What you will do
Using the text about Emma Stewart, answer these questions:
1. Since when has she been Netflix Sustainability Officer?
2. Which university awarded her a B.A. Honors?
3. What was the title of the course she taught at UC Berkeley and Stanford University?

Selected text
Emma Stewart, Ph.D. serves as inaugural Netflix Sustainability Officer, a position she’s held since October 2020. She holds a Ph.D. from Stanford University and a B.A. Honors from Oxford University. Prior to Netflix, she was a Director at World Resources Institute, Head of Sustainability Solutions at design software leader Autodesk where she co-authored the world’s first science-based corporate climate target, and founded the R&D department at Business for Social Responsibility. She has contributed to multiple books and taught “Intrapreneurship for Sustainability” at UC Berkeley and Stanford University.

Information supplied
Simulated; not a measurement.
{"formula": "Fe3TiSb2(PO4)6", "space_group": "P1", "property": "relaxed structure and formation energy", "method": {"name": "r²SCAN+U (U = 2.5 eV on Fe and 1.4 eV on Ti)", "program": "dft", "known_error": "On oxides and halides with a U in our tests, it missed measured formation enthalpies by 0.03 eV per atom and volumes by 1% on average. Its competing phases and elements may have used any of our builds. Put on one zero, their energies agreed within 0.13 meV per atom in nine of ten, but about one magnetic run in fifty ended in another state."}, "notes": ["The values with spin–orbit coupling rest on a further run, with no atom moved and the spins started along c. All the others leave it out.", "The hull is built from a list of measured and predicted phases of these elements, in the same method. Most of those were relaxed by a learned potential and then loosely by DFT, which in a few left the potential's cell as it was.", "The energies of the metals with a U, and of O₂, F₂ and Cl₂, each have a shift that is fitted to measured formation enthalpies.", "A label such as Fe1 counts that element's sites, in the structure's order.", "The formation energy is relative to Fe's fitted energy, Ti's fitted energy, rhombohedral Sb, black P (measured enthalpies usually start from red P or else from white P, which lies higher) and O₂'s fitted energy.", "In our tests on oxides, the gap in r²SCAN with a U missed measured ones by 0.5 eV on average, and was about as often too wide as too narrow.", "r²SCAN+U can choose the wrong magnetic order, or give one to a crystal that really has none.", "With a U, an order of the d orbitals can distort a crystal far more than it really does."], "caution": "Some of these results are doubtful; see the notes after them.", "structure": {"cell": {"a": 8.606, "b": 8.608, "c": 8.895, "alpha": 61.13, "beta": 61.55, "gamma": 60.01}, "sites": [["Fe", "1a", 0, 0, 0], ["Fe", "1a", 0.1929, 0.198, 0.4129], ["Fe", "1a", 0.7012, 0.7011, 0.8985], ["Ti", "1a", 0.4992, 0.5012, 0.4983], ["Sb", "1a", 0.3283, 0.3375, 0.9988], ["Sb", "1a", 0.8405, 0.8423, 0.4776], ["P", "1a", 0.104, 0.4032, 0.6872], ["P", "1a", 0.3211, 0.8962, 0.1817], ["P", "1a", 0.4036, 0.8091, 0.6832], ["P", "1a", 0.598, 0.32, 0.1882], ["P", "1a", 0.8081, 0.1045, 0.6872], ["P", "1a", 0.8918, 0.6, 0.1887], ["O", "1a", 0.0795, 0.2456, 0.8619], ["O", "1a", 0.091, 0.4326, 0.193], ["O", "1a", 0.1386, 0.3677, 0.5196], ["O", "1a", 0.141, 0.8995, 0.1885], ["O", "1a", 0.2486, 0.8189, 0.8577], ["O", "1a", 0.26, 0.4652, 0.6557], ["O", "1a", 0.2831, 0.095, 0.188], ["O", "1a", 0.3672, 0.9762, 0.5146], ["O", "1a", 0.3779, 0.7476, 0.3489], ["O", "1a", 0.4311, 0.2871, 0.1882], ["O", "1a", 0.4637, 0.6223, 0.6537], ["O", "1a", 0.4828, 0.8787, 0.0076], ["O", "1a", 0.5195, 0.3764, 0.3556], ["O", "1a", 0.5887, 0.8067, 0.6848], ["O", "1a", 0.6204, 0.2624, 0.6606], ["O", "1a", 0.6339, 0.4811, 0.0137], ["O", "1a", 0.7452, 0.5204, 0.3502], ["O", "1a", 0.7646, 0.1368, 0.2012], ["O", "1a", 0.8033, 0.9214, 0.6905], ["O", "1a", 0.8244, 0.0744, 0.8606], ["O", "1a", 0.8771, 0.6374, 0.0095], ["O", "1a", 0.8927, 0.766, 0.2052], ["O", "1a", 0.919, 0.5866, 0.6904], ["O", "1a", 0.9729, 0.1413, 0.5179]], "relaxed_in": "r²SCAN+U (U = 2.5 eV on Fe and 1.4 eV on Ti)", "before_relaxation": {"source": "a calculated one from the Materials Project", "space_group": "R3", "cell": {"a": 8.744, "c": 22.009}, "sites": [["Fe", "3a", 0, 0, 0], ["Fe", "3a", 0, 0, 0.195], ["Fe", "3a", 0, 0, 0.4921], ["Ti", "3a", 0, 0, 0.6988], ["Sb", "3a", 0, 0, 0.3449], ["Sb", "3a", 0, 0, 0.8581], ["P", "9b", 0.0025, 0.2886, 0.5934], ["P", "9b", 0.0367, 0.667, 0.7599], ["O", "9b", 0.0082, 0.2013, 0.5342], ["O", "9b", 0.0082, 0.8302, 0.7557], ["O", "9b", 0.0095, 0.8071, 0.0357], ["O", "9b", 0.0121, 0.1906, 0.65], ["O", "9b", 0.0227, 0.194, 0.266], ["O", "9b", 0.1295, 0.6809, 0.8193], ["O", "9b", 0.1696, 0.683, 0.0913], ["O", "9b", 0.1734, 0.4828, 0.5928]]}}, "values": {"formation_energy_eV_per_atom": -2.259, "energy_above_hull_meV_per_atom": 52, "band_gap_eV": 0.51, "gap_is_direct": true, "least_direct_gap_eV": 0.51, "density_g_per_cm3": 3.59, "volume_Å3_per_atom": 13.2, "magnetic_order": "ferrimagnetic", "kind_of_order_is_decided_in_this_method": true, "net_moment_μB_per_formula_unit": 4.0, "formation_energy_with_spin_orbit_eV_per_atom": -2.257, "band_gap_with_spin_orbit_eV": 0.51, "dimensions_of_bonding": 3, "is_polar": true, "nearest_neighbours_Å": {"P–O": 1.5, "Fe–O": 1.86, "Ti–O": 1.93, "Sb–O": 2.03}, "neighbours": {"Fe1": "6 O at 2.07 to 2.22 Å [FeO₆ octahedron, angles 78 to 99°]", "Fe2": "6 O (3 at 1.86 to 1.87 and 3 at 2.17 to 2.23 Å) [FeO₆ octahedron, uneven bonds, angles 70 to 104°]", "Fe3": "6 O (3 at 1.91, 2 at 2.13 and 1 at 2.14 Å) [FeO₆ octahedron, uneven bonds, angles 72 to 103°]", "Ti": "6 O (3 at 1.93, 2 at 1.94 and 1 at 1.96 Å) [TiO₆ octahedron, angles 87 to 93°]", "Sb1": "6 O (3 at 2.03 to 2.04 and 3 at 2.95 to 2.99 Å) [distorted SbO₃ trigonal pyramid; 5 more O at 3.41 to 3.49 Å]", "Sb2": "6 O (3 at 2.12 to 2.14 and 3 at 2.59 to 2.69 Å) [distorted SbO₃ trigonal pyramid]", "P1, P2, P3, P4, P5 and P6": "4 O at 1.50 to 1.60 Å", "O1, O5 and O20": "1 P at 1.50 Å and 1 Fe at 2.07 to 2.15 Å (P–O–Fe 144 to 147°)", "O2, O7, O10, O14, O19 and O23": "1 P at 1.58 to 1.60 Å, 1 Sb at 2.03 to 2.14 Å and 1 Fe at 2.13 to 2.23 Å", "O3, O8, O12, O16, O21 and O24": "1 P at 1.52 to 1.53 Å and 1 Fe at 1.86 to 1.91 Å (P–O–Fe 142 to 149°)", "O4, O18 and O22": "1 P at 1.51 Å, 1 Fe at 2.13 to 2.22 Å (P–O–Fe 132 to 136°) and 1 Sb at 2.59 to 2.69 Å", "O6": "1 P at 1.54 Å, 1 Ti at 1.94 Å (P–O–Ti 147°) and 1 Sb at 2.95 Å", "O9, O11, O13, O15 and O17": "1 P at 1.52 to 1.54 Å and 1 Ti at 1.93 to 1.96 Å (P–O–Ti 146 to 158°)"}, "shortest_distances_of_other_pairs_Å": {"Fe–Sb": 3.07, "Sb–P": 3.35, "Ti–Sb": 3.71}, "lowest_mixture_of_other_formulas": [{"formula": "Fe7(PO4)6", "space_group": "P-1", "share_of_atoms": 0.411, "formation_energy_eV_per_atom": -2.199, "structure_is_from": "the Materials Project"}, {"formula": "SbPO4", "space_group": "P2_1/m", "share_of_atoms": 0.3, "formation_energy_eV_per_atom": -2.124, "structure_is_from": "the Materials Project"}, {"formula": "TiP2O7", "space_group": "P2_1/c", "share_of_atoms": 0.167, "formation_energy_eV_per_atom": -2.761, "structure_is_by_analogy": true}, {"formula": "FeTi4(PO4)6", "space_group": "R-3", "share_of_atoms": 0.097, "formation_energy_eV_per_atom": -2.76, "structure_is_from": "the Materials Project"}, {"formula": "FeSb2O6", "space_group": "P4_2/mnm", "share_of_atoms": 0.025, "formation_energy_eV_per_atom": -1.679, "structure_is_from": "the Materials Project"}], "energy_above_that_mixture_meV_per_atom": 52}, "notes_on_the_results": {"notes": ["DFT reaches this structure both by itself and after a learned potential has taken the relaxation's first steps. No distortion of lower symmetry was looked for, except any that an order of spins or orbitals brings, so the crystal may be unstable against one.", "The crystal's relaxation began in space group R3 with 36 atoms in the primitive cell, and didn't keep that symmetry.", "Through its 6 O, each Fe shares a face with 1 Sb, and corners with 6 P. Through its 6 O, Ti shares a face with 1 Sb, and corners with 6 P. Through its 6 O, Sb1 shares faces with 1 Fe and 1 Ti, and corners with 6 P. Through its 6 O, Sb2 shares faces with 2 Fe, and corners with 6 P. Through its 4 O, each P shares corners with 3 Fe, 1 Ti and 2 Sb.", "No other structure of this formula was found to lie lower.", "Occupations of the d shells' natural orbitals, out of 1 for each spin, with U = 2.5 eV on Fe and 1.4 eV on Ti: Fe2, majority 1.00, 0.99 × 4 and minority 0.21, 0.20, 0.13, 0.12, 0.10; Fe1, majority 1.00 × 3, 0.99 × 2 and minority 0.97, 0.09, 0.07, 0.03, 0.02; Fe3, majority 1.00, 0.99 × 4 and minority 0.22, 0.21, 0.11 × 2, 0.08; Ti, 0.27 × 2, 0.17 × 2, 0.16 in both spins.", "The electrons with a U may settle in several states, and this is the lowest that a search found in this cell. The orbitals with a U have less symmetry than the starting structure, and the atoms were free to follow.", "The band gap is direct, at the zone-boundary point k = (0, 0, 0.5). Both edges of the gap belong to the minority spin. Here k is in the reciprocal axes of the conventional cell."]}, "run_times": {"relaxation_and_ground_state": ["The learned potential PET-OMat, first guess at the structure, which DFT may not use (36 atoms): 20 s on 4 vCPUs (AMD EPYC).", "r²SCAN+U single point, 51 runs: from 14 s (36 atoms, 3×3×3 k-mesh, spin-polarised) to 6.3 min (72 atoms, 54 k-points, spin-polarised) on 16 vCPUs (AMD EPYC), summing to 1.7 h.", "r²SCAN+U search for the lowest filling of the orbitals, 2 runs (36 atoms, 9 k-points, spin-polarised, light settings): 15 to 16 min each on 4 vCPUs (AMD EPYC).", "r²SCAN+U search for the lowest filling of the orbitals, 3 runs (36 atoms, 8 k-points, spin-polarised, light settings): 66 s to 8.3 min each on 16 vCPUs (AMD EPYC), summing to 16 min.", "r²SCAN+U relaxation, 11 runs (spin-polarised): from 77 s (36 atoms, 3×3×3 k-mesh, 5 steps) to 9.4 min (36 atoms, 48 k-points, 14 steps) on 16 vCPUs (AMD EPYC), summing to 56 min.", "r²SCAN+U single point with band energies, 3 runs (36 atoms, spin-polarised): from 49 s (3×3×3 k-mesh, bands at 19 k-points) to 4.6 min (108 k-points, bands at 198 k-points) on 16 vCPUs (AMD EPYC), summing to 7.6 min.", "r²SCAN+U+SOC single point with band energies (36 atoms, 3×3×3 k-mesh, bands at 19 k-points): 2.9 min on 16 vCPUs (AMD EPYC).", "Together these used 51 vCPU-hours."]}}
own, 2.1 Å from the nearest part of the defect, and has 2 Sn at 2.05 to 2.07 Å and 1 Hf at 2.08 Å.", "r²SCAN": -0.14, "HSE06": -0.14, "PBEsol": -0.13}, {"member": "Hg_Sn(-2)", "note": "The O is on or near a site of its own, 2.3 Å from the nearest part of the defect, and has 2 Sn at 1.97 to 1.98 Å and 1 Hg at 2.29 Å.", "r²SCAN": -1.66, "HSE06": -1.66, "PBEsol": -1.53}, {"member": "In_Sn(-1)", "note": "The O is on or near a site of its own, 2.1 Å from the nearest part of the defect, and has 2 Sn at 2.01 to 2.03 Å and 1 In at 2.15 Å.", "r²SCAN": -0.79, "HSE06": -0.8, "PBEsol": -0.74}, {"member": "Mg_Sn(-2)", "note": "The O is on or near a site of its own, 2.1 Å from the nearest part of the defect, and has 2 Sn at 1.99 to 2.01 Å and 1 Mg at 2.09 Å.", "r²SCAN": -1.51, "HSE06": -1.54, "PBEsol": -1.43}, {"member": "Mo_Sn(+2)", "note": "The O is on or near a site of its own, 1.9 Å from the nearest part of the defect, and has 1 Mo at 1.92 Å and 2 Sn at 2.17 to 2.18 Å.", "r²SCAN": 0.99, "HSE06": 1.06, "PBEsol": 0.92}, {"member": "Nb_Sn(+1)", "note": "The O is on or near a site of its own, 2.0 Å from the nearest part of the defect, and has 1 Nb at 1.99 Å and 2 Sn at 2.11 to 2.12 Å.", "r²SCAN": 0.45, "HSE06": 0.49, "PBEsol": 0.43}, {"member": "Ni_Sn(0)", "note": "The O is on or near a site of its own, 1.9 Å from the nearest part of the defect, and has 1 Ni at 1.93 Å and 2 Sn at 2.08 to 2.09 Å. With the hole the lowest empty level lies only 0.18 eV in PBEsol above the highest filled one, at this k-point. So some charge may have fallen towards that hole, or another final state may lie close by, and this shift is less sure.", "r²SCAN": -0.34, "HSE06": -0.3, "PBEsol": -0.31}, {"member": "Os_Sn(+2)", "note": "The O is on or near a site of its own, 1.9 Å from the nearest part of the defect, and has 1 Os at 1.87 Å and 2 Sn at 2.25 Å. With the hole the lowest empty level lies only 0.20 eV in r²SCAN and 0.11 eV in PBEsol above the highest filled one, at this k-point, and the far atoms feel only part of the charge that they do of a hole in the perfect crystal (69% in PBEsol). So some charge may have fallen towards that hole, or another final state may lie close by, and this shift is less sure.", "r²SCAN": 1.29, "HSE06": 1.38, "PBEsol": 1.23}, {"member": "Pd_Sn(0)", "note": "The O is on or near a site of its own, 2.0 Å from the nearest part of the defect, and has 1 Pd at 2.02 Å and 2 Sn at 2.07 Å.", "r²SCAN": -0.13, "HSE06": -0.09, "PBEsol": -0.07}, {"member": "Pt_Sn(0)", "note": "The O is on or near a site of its own, 2.0 Å from the nearest part of the defect, and has 1 Pt at 2.03 Å and 2 Sn at 2.07 Å.", "r²SCAN": 0.07, "HSE06": 0.1, "PBEsol": 0.14}, {"member": "Re_Sn(+3)", "note": "The O is on or near a site of its own, 1.9 Å from the nearest part of the defect, and has 1 Re at 1.88 Å and 2 Sn at 2.23 Å. With the hole the lowest empty level lies only 0.05 eV in r²SCAN and 0.02 eV in PBEsol above the highest filled one, at this k-point, and the far atoms feel only part of the charge that they do of a hole in the perfect crystal (65% in PBEsol). So some charge may have fallen towards that hole, or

Exercise solution
1. Since October 2020.
2. Oxford University.
3. “Intrapreneurship for Sustainability”.